## TASK STATEMENT
In the records that follow, the lines from the one containing "r2SCAN gives Co4KSe4" to the one containing "r2SCAN predicts that Nb4Ag2O11", inclusive, are to be given again exactly.

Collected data
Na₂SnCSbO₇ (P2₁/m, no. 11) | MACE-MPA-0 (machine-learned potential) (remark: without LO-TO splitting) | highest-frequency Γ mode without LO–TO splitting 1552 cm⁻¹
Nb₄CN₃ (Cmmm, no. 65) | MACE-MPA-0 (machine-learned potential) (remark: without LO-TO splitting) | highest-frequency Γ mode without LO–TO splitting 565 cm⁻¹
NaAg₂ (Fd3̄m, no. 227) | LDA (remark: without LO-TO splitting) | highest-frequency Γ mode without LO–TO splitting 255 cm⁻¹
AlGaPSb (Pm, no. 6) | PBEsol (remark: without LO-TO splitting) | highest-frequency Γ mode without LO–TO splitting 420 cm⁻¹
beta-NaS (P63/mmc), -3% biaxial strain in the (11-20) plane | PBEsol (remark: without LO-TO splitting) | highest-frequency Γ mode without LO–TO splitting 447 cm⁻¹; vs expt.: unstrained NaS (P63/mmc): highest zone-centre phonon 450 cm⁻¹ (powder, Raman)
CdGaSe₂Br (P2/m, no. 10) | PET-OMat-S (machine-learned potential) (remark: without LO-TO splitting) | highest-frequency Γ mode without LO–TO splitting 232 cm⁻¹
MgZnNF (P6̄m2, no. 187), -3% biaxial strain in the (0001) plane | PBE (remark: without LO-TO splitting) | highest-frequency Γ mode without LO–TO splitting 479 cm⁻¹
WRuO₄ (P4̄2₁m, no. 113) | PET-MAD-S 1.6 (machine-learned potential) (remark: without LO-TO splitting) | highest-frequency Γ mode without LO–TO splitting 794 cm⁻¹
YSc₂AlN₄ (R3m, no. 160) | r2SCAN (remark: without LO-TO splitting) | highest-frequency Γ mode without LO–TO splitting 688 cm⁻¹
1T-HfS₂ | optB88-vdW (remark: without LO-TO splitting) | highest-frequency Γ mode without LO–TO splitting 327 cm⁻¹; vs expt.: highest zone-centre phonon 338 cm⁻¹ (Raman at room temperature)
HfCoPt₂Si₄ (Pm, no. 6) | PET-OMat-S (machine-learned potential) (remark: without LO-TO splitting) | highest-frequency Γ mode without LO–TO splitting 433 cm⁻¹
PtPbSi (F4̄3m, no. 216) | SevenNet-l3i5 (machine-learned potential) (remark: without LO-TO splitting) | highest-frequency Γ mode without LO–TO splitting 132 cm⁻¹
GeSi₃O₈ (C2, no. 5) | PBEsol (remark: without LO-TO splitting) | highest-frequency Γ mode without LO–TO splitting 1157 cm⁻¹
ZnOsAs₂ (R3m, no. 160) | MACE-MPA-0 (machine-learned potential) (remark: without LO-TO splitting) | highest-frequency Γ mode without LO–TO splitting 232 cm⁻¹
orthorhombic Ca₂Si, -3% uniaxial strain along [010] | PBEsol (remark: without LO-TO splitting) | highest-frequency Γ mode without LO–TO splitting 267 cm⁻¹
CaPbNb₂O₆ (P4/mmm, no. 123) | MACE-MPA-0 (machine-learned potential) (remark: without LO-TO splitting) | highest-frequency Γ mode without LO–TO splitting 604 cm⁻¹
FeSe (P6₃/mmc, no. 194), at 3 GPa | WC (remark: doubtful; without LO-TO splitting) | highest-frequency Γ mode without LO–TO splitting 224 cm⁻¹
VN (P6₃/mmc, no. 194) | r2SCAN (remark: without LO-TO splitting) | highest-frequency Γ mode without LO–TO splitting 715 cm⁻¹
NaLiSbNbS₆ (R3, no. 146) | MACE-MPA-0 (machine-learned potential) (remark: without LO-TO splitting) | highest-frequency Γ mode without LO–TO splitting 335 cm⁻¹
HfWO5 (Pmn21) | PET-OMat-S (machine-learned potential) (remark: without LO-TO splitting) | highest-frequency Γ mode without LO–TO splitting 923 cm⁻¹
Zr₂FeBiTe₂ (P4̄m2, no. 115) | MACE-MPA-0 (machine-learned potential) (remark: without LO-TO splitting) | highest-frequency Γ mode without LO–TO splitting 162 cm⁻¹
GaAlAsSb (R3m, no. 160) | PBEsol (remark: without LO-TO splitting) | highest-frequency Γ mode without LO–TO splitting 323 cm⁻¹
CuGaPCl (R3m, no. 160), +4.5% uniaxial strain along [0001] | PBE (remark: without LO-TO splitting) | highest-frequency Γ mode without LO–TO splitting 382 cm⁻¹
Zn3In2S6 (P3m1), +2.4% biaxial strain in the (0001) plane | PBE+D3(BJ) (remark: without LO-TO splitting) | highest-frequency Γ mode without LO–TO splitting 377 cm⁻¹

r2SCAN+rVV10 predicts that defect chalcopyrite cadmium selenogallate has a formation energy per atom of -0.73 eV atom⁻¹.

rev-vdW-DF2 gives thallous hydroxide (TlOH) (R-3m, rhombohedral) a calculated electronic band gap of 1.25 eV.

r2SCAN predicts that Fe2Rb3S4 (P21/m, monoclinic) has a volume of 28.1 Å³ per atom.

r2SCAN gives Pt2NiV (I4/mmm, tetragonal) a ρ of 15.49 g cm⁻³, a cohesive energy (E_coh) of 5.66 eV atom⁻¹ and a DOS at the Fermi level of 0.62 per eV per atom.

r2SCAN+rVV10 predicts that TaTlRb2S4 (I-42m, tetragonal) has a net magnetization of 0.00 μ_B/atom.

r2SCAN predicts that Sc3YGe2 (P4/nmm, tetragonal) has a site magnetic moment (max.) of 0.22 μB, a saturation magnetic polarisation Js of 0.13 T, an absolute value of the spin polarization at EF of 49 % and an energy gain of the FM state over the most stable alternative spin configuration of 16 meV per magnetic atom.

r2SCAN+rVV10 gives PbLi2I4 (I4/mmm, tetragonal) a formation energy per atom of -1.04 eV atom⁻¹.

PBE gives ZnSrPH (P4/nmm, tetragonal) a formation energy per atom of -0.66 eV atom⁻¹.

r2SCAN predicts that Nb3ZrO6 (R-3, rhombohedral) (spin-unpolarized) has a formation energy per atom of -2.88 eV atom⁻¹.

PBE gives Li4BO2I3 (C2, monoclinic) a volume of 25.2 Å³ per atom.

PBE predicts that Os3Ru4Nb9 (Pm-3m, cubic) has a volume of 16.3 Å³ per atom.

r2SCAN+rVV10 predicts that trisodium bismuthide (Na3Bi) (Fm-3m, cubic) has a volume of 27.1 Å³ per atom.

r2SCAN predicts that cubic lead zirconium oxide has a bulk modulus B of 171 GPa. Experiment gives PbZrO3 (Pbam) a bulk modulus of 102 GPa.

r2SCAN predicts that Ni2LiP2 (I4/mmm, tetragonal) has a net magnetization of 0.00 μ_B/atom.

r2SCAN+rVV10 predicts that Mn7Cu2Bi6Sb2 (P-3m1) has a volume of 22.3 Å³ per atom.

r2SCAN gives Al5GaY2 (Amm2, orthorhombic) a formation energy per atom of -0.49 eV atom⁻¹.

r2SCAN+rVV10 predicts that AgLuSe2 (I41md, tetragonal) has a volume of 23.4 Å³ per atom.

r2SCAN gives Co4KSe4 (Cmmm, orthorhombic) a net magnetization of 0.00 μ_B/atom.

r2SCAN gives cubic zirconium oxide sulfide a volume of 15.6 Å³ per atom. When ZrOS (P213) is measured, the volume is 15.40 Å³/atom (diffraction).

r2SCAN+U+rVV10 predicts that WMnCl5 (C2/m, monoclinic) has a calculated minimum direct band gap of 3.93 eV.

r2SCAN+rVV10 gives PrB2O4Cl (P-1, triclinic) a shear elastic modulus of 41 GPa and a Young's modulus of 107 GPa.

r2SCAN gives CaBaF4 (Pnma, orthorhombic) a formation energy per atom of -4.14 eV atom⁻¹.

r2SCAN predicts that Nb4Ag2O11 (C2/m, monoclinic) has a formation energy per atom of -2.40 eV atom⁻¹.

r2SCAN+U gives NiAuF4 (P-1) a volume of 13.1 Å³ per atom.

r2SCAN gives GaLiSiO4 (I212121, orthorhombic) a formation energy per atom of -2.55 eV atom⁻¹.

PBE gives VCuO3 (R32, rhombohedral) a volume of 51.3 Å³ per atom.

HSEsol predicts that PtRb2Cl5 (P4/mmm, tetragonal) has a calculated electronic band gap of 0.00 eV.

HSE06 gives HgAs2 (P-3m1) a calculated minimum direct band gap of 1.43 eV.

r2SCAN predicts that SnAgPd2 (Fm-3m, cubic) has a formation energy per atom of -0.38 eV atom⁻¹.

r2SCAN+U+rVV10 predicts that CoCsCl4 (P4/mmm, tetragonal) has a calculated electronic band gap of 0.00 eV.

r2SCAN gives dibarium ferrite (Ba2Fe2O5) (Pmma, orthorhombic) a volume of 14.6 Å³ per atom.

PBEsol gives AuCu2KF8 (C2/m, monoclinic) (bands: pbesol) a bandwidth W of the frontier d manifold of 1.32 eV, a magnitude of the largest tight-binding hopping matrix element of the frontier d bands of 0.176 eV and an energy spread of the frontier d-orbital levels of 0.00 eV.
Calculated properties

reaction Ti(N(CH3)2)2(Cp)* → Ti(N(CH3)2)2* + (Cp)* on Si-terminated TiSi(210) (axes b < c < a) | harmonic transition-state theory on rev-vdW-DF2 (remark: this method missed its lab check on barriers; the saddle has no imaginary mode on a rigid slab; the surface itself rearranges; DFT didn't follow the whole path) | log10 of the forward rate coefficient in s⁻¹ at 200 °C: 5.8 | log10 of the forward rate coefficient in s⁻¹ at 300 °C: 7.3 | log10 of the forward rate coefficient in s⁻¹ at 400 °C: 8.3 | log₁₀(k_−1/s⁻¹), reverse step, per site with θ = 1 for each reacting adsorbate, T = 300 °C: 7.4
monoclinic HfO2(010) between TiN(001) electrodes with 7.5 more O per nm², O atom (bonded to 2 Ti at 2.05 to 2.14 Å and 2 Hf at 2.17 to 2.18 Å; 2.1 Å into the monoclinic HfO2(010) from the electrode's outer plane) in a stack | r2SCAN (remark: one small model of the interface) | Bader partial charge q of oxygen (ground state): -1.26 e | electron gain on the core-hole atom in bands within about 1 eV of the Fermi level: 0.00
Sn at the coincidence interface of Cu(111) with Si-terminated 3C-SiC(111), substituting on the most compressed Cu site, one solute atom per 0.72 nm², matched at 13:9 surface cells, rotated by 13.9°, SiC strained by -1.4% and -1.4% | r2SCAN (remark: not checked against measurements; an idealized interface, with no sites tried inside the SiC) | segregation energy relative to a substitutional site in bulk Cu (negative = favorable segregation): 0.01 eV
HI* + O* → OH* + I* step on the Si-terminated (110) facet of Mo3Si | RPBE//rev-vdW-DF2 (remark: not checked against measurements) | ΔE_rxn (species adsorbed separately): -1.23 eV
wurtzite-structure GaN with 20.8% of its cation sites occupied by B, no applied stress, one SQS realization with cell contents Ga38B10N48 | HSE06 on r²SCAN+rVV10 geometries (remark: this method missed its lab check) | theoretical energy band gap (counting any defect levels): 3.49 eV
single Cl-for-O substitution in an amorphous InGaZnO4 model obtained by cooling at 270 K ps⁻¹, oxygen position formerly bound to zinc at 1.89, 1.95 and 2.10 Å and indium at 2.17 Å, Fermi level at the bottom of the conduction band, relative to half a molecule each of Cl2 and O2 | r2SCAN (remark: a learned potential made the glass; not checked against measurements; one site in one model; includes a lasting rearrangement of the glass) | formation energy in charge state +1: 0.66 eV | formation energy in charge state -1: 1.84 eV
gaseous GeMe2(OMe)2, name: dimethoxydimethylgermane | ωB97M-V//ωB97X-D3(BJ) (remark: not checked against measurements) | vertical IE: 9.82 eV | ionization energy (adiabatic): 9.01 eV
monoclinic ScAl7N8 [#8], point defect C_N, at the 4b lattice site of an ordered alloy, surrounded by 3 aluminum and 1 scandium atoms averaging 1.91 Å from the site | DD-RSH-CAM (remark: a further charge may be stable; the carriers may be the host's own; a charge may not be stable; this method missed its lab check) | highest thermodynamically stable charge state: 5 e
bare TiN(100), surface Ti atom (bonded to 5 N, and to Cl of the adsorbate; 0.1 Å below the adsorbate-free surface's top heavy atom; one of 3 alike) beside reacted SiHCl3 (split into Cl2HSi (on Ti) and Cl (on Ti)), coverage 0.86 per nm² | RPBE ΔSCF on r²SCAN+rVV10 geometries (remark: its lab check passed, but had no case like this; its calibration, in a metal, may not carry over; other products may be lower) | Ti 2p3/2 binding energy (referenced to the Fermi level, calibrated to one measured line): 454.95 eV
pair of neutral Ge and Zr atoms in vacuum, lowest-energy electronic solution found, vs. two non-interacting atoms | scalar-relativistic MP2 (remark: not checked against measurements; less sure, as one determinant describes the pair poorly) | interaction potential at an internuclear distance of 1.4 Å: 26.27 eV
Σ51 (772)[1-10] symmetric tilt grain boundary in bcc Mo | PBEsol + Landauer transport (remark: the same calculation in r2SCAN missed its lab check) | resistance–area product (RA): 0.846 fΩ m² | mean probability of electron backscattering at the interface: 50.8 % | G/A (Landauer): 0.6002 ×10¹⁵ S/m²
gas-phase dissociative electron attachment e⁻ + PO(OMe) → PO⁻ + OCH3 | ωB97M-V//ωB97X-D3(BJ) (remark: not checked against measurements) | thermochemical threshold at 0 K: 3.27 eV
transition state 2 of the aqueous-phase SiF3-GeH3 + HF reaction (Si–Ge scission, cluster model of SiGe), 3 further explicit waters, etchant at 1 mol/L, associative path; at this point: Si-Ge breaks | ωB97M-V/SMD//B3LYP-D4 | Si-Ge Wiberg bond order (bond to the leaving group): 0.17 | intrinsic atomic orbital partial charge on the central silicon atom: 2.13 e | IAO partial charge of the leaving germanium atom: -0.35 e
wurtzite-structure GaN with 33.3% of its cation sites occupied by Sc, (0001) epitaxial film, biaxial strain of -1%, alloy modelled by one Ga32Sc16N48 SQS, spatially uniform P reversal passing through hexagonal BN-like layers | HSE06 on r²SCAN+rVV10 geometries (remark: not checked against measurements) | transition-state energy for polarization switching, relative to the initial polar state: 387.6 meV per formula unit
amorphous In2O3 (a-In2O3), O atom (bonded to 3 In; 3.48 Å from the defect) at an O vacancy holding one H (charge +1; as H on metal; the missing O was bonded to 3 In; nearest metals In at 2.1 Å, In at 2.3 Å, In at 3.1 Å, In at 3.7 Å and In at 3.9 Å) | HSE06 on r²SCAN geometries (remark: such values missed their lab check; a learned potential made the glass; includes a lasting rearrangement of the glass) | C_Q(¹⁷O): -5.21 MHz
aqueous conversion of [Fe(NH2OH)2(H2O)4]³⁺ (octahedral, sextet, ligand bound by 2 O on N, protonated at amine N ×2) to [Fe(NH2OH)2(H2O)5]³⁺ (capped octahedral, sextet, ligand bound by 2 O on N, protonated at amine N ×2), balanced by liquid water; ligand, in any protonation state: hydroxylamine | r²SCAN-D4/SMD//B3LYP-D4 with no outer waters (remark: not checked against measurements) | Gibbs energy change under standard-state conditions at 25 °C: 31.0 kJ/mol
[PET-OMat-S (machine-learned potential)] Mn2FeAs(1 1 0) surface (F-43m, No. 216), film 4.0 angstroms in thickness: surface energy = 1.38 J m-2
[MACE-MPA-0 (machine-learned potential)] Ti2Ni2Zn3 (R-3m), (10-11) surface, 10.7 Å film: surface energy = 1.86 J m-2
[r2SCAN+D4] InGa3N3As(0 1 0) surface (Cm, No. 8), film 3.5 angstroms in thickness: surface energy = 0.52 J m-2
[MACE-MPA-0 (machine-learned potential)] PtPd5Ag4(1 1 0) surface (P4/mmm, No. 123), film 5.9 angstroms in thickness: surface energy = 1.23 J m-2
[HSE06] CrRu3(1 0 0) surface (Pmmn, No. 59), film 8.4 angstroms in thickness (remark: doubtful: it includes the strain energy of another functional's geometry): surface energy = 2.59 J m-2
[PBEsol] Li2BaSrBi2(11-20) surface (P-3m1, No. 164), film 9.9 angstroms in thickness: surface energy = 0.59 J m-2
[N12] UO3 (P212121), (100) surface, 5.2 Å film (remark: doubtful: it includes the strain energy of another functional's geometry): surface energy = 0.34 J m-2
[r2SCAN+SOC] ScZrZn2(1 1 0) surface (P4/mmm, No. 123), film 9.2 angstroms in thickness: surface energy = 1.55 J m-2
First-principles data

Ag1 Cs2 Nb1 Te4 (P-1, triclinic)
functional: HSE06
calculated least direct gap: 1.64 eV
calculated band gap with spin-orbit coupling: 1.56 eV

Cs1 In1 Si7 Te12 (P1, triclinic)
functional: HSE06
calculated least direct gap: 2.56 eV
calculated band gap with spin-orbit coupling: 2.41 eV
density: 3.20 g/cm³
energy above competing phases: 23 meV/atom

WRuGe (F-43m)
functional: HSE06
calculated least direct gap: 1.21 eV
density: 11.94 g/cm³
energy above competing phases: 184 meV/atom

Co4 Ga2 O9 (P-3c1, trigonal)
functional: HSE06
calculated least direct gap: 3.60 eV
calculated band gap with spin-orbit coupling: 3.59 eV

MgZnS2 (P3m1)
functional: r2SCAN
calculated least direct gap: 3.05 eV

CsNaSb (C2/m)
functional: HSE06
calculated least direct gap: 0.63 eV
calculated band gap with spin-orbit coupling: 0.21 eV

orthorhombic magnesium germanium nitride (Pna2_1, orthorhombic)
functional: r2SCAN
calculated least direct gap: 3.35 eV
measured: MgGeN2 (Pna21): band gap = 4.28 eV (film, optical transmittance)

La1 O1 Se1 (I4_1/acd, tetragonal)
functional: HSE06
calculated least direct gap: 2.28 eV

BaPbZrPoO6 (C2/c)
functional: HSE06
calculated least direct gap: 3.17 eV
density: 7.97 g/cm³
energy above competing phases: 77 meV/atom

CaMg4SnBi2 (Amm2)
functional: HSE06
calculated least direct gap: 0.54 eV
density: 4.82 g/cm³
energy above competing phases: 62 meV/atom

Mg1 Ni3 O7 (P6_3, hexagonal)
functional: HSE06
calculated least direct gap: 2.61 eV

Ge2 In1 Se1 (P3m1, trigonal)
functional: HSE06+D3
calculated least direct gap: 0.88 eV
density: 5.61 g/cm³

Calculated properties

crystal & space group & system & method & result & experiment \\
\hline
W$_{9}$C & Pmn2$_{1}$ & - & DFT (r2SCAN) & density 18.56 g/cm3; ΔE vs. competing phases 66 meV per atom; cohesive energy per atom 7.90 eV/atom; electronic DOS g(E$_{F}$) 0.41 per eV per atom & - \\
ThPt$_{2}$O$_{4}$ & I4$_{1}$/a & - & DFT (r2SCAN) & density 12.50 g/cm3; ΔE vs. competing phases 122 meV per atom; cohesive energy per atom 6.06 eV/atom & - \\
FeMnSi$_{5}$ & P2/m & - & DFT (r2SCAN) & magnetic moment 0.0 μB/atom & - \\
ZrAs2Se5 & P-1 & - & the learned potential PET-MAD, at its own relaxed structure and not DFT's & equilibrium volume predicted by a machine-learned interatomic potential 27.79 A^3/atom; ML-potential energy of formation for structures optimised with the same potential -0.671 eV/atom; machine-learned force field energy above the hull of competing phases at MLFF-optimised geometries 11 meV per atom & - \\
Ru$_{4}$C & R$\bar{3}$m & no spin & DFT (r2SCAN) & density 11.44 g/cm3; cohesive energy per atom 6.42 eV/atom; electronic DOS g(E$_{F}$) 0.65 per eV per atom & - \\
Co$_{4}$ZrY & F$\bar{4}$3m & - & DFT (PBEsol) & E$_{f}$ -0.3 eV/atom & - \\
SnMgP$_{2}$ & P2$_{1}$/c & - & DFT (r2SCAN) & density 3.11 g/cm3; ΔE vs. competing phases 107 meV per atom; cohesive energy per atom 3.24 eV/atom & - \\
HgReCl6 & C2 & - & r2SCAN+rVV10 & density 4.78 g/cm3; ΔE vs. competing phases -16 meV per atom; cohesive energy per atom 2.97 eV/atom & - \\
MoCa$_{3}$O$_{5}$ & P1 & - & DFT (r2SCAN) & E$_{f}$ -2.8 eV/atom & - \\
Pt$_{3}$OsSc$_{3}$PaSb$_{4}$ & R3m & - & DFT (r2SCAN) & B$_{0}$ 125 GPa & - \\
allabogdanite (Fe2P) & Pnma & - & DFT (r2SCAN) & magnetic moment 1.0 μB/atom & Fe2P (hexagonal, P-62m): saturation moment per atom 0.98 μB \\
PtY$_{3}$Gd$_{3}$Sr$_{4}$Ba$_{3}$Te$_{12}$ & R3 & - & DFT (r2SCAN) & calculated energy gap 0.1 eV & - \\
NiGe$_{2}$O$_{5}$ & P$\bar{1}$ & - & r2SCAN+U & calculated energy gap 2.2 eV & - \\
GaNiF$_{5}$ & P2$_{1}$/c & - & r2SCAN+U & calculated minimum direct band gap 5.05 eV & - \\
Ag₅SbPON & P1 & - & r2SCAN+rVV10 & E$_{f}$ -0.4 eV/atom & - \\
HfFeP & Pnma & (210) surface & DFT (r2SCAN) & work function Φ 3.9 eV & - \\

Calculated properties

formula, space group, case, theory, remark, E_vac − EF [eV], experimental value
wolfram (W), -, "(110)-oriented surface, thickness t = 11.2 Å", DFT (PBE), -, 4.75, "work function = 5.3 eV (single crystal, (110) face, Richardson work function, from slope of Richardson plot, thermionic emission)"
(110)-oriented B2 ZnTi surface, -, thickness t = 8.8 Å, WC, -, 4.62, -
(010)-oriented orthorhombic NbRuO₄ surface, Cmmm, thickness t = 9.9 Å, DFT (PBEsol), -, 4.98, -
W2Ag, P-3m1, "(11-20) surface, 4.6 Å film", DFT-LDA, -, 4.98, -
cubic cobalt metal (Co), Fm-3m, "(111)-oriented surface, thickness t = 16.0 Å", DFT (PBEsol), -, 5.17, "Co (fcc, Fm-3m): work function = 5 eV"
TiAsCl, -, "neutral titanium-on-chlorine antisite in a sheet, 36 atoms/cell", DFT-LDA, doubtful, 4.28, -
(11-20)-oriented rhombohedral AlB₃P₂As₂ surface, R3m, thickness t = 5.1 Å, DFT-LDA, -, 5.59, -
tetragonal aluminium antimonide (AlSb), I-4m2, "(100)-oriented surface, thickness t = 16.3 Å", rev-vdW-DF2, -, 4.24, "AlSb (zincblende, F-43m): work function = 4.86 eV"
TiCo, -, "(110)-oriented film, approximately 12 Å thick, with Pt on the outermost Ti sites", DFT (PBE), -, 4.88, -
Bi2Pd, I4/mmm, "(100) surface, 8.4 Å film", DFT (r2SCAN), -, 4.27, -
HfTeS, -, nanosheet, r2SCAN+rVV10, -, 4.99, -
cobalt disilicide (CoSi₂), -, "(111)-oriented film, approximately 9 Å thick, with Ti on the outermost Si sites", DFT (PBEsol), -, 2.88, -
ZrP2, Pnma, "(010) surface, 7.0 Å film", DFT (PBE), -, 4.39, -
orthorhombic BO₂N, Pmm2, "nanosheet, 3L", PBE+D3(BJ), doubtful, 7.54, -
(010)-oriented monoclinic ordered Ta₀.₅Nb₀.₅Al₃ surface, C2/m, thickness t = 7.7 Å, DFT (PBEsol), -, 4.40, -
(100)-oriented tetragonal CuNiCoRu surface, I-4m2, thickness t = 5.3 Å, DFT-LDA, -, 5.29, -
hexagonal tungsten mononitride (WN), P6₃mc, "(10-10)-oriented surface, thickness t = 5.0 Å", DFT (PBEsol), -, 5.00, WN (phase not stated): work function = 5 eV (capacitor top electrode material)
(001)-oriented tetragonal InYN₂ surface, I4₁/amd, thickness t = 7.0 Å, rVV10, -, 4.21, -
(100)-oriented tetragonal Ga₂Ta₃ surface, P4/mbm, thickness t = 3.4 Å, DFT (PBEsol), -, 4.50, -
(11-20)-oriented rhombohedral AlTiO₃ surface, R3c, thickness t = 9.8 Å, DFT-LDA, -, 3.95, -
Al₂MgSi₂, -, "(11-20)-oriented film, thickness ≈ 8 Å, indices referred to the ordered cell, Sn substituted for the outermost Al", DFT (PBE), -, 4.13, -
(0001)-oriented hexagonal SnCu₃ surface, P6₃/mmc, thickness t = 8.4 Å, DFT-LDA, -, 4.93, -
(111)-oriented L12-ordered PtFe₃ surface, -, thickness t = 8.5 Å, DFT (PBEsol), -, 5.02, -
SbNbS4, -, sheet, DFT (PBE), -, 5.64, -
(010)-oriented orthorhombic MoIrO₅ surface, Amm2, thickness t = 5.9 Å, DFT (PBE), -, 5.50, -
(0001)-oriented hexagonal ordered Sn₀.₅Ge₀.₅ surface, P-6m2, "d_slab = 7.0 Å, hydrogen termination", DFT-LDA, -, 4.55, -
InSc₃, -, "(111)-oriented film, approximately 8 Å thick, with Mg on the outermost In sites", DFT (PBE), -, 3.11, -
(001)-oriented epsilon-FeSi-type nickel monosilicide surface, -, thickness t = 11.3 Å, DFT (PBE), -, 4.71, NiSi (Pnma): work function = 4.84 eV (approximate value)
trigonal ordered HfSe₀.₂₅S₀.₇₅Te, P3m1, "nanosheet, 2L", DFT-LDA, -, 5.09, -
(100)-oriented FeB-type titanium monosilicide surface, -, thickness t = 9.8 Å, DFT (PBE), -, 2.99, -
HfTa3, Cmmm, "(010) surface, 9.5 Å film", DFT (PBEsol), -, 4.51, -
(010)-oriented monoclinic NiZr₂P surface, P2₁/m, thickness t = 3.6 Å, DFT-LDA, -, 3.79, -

## WRITTEN ANSWER
r2SCAN gives Co4KSe4 (Cmmm, orthorhombic) a net magnetization of 0.00 μ_B/atom.

r2SCAN gives cubic zirconium oxide sulfide a volume of 15.6 Å³ per atom. When ZrOS (P213) is measured, the volume is 15.40 Å³/atom (diffraction).

r2SCAN+U+rVV10 predicts that WMnCl5 (C2/m, monoclinic) has a calculated minimum direct band gap of 3.93 eV.

r2SCAN+rVV10 gives PrB2O4Cl (P-1, triclinic) a shear elastic modulus of 41 GPa and a Young's modulus of 107 GPa.

r2SCAN gives CaBaF4 (Pnma, orthorhombic) a formation energy per atom of -4.14 eV atom⁻¹.

r2SCAN predicts that Nb4Ag2O11 (C2/m, monoclinic) has a formation energy per atom of -2.40 eV atom⁻¹.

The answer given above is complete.